Zak Brown has confirmed that the recently reported stake sale is “all done”, meaning McLaren Racing has reached a value of $4.1billion, according to Bloomberg.
It was reported at the beginning of September 2025 that the Bahraini sovereign wealth fund Mumtalakat and automotive investment group CYVN Holdings, which already own McLaren Group, were looking to acquire a further 30% stake in McLaren Racing. “We’re all done,” Brown confirmed of the stake sale, meaning the two companies have gained 100% ownership of the racing arm.
He added: “The sport is on fire, you know, every metric, demand for teams. It wasn’t long ago that Liberty [Media] acquired the sport and put a cost cap in place, which kind of ensured everyone’s financial stability and on- track stability and competitiveness.
“So it’s been a wonderful thing. The fans are coming out in the tens and hundreds of millions, sponsors, partners in the sport, unlike we’ve ever seen before, so the sport is on fire, and long may it continue.”

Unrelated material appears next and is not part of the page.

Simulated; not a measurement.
{"formula": "KInF3", "space_group": "C2/m", "property": "orbital make-up of the electronic states", "method": {"name": "r²SCAN, with Löwdin's projections of the states", "program": "our DFT code", "known_error": "In our tests on 61 crystals, our DFT code and VASP agreed within 0.05 eV on a centre and 1 point on a share nine times in ten, but another choice of orbitals often changes a share by 10 to 60% of itself, and typically moves a centre by 0.1 eV, or by 0.3 for an early metal's d and 0.7 for a metal's p."}, "notes": ["Our DFT code projects the states on free atoms' orbitals, made orthogonal by Löwdin's method, and our own script averages over energy, so counts and shares are approximate.", "A shell's centre is the mean energy of the middle 80% of its filled states, over all its element's atoms, and its marks are the means around their 10% and 90% points. Its count includes its share of the bonds, so a formally empty shell has one too.", "What a shell has below the lowest energy that is counted, as in the 2s bands of N, O and F, is left out, so its count can be short.", "Energies are from the valence-band top, and states are counted down to −12 eV, or −17 for K 3p and In 5s. A shell may have gaps between its marks, so its centre is a mean and needn't be a level. Weight in a distant band can pull a mark far out, and the centre too.", "The shares of the highest filled and the lowest empty state are means over any states that are degenerate with them. Those within 0.3 eV can differ, since a flatter band nearby can outweigh that state.", "The rest of the states lies in shells that aren't named, such as most elements' outer s, or in no orbital, as between the atoms. Most metals' empty p shells aren't projected on, so their neighbours' counts and shares take in part of that weight.", "These states are calculated without spin–orbit coupling, which would split In 5p.", "The remaining notes are on the crystal's structure and ground state.", "The gap of a halide in r²SCAN is typically 25 to 35% too narrow, by our tests."], "structure": {"cell": {"a": 15.802, "b": 4.309, "c": 5.461, "beta": 96.04}, "sites": [["K", "4i", 0.1603, 0, 0.2985], ["In", "4i", 0.449, 0, 0.283], ["F", "4i", 0.0713, 0, 0.7805], ["F", "4i", 0.3226, 0, 0.373], ["F", "4i", 0.4183, 0, 0.9027]], "relaxed_in": "r²SCAN", "starting_structure": "a calculated one from the Alexandria database"}, "values": {"filled_shells": {"K 3p": {"electrons_per_atom": 6.0, "centre_eV": -12.12, "lower_mark_eV": -12.2, "upper_mark_eV": -12.0}, "In 5s": {"electrons_per_atom": 0.8, "centre_eV": -3.95, "lower_mark_eV": -6.7, "upper_mark_eV": -0.2}, "In 5p": {"electrons_per_atom": 0.8, "centre_eV": -3.29, "lower_mark_eV": -5.4, "upper_mark_eV": -0.2}, "F 2p": {"electrons_per_atom": 5.6, "centre_eV": -3.63, "lower_mark_eV": -5.2, "upper_mark_eV": -2.9}}, "shares_within_0.3_eV_of_the_valence_band_top_percent": {"F 2p": 34, "In 5p": 31, "In 5s": 30, "the rest": 5}, "shares_within_0.3_eV_of_the_conduction_band_bottom_percent": {"In 5s": 59, "F 2p": 15, "In 5p": 12, "the rest": 15}, "shares_of_the_highest_filled_state_percent": {"F 2p": 38, "In 5s": 33, "In 5p": 25, "the rest": 4}, "shares_of_the_lowest_empty_state_percent": {"In 5s": 57, "F 2p": 14, "In 5p": 11, "the rest": 19}}, "ground_state": {"method": "r²SCAN", "program": "our DFT code", "energy_above_hull_meV_per_atom": 23, "magnetic_order": "none"}, "notes_on_the_results": {"notes": ["The highest energy at which K 3p holds most of the states is −11.98 eV, and the next band begins 4.95 eV above that."]}, "run_times": {"this_property": ["Our DFT code, r²SCAN single point with density of states (10 atoms, 180 k-points, 1,690-point k-mesh for the density of states): 15 s on 16 vCPUs (AMD EPYC)."]}}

The McLaren chief went on to shoot down claims that valuations within the championship had reached their peak.
“I don’t think so. I think if you look at sports in general, and I wouldn’t say I’m an expert at all sports by any means, but they’ve only been going north forever. Every time there’s a record deal and whatever sport it is, everyone goes, ‘Oh, that was crazy’.
“And then you look back and in five years, they’ve still gone up. So I think our sport in particular has a lot of room for growth. We have 24 races, we have demand for probably 30 grands prix, so the demand is strong.
“Our car has the best brands in the world, the Mastercards, the Googles, etc. The competition is amazing. Last year, four teams won, seven different drivers won multiple races.
“It’s the first time I’ve seen that in my 30 years of following the sport, so the on-track competition is great. The off-track drama, as captured by Netflix, is fantastic. The demand for grands prix has never been stronger, so I think the sport, in many ways, is just getting going.”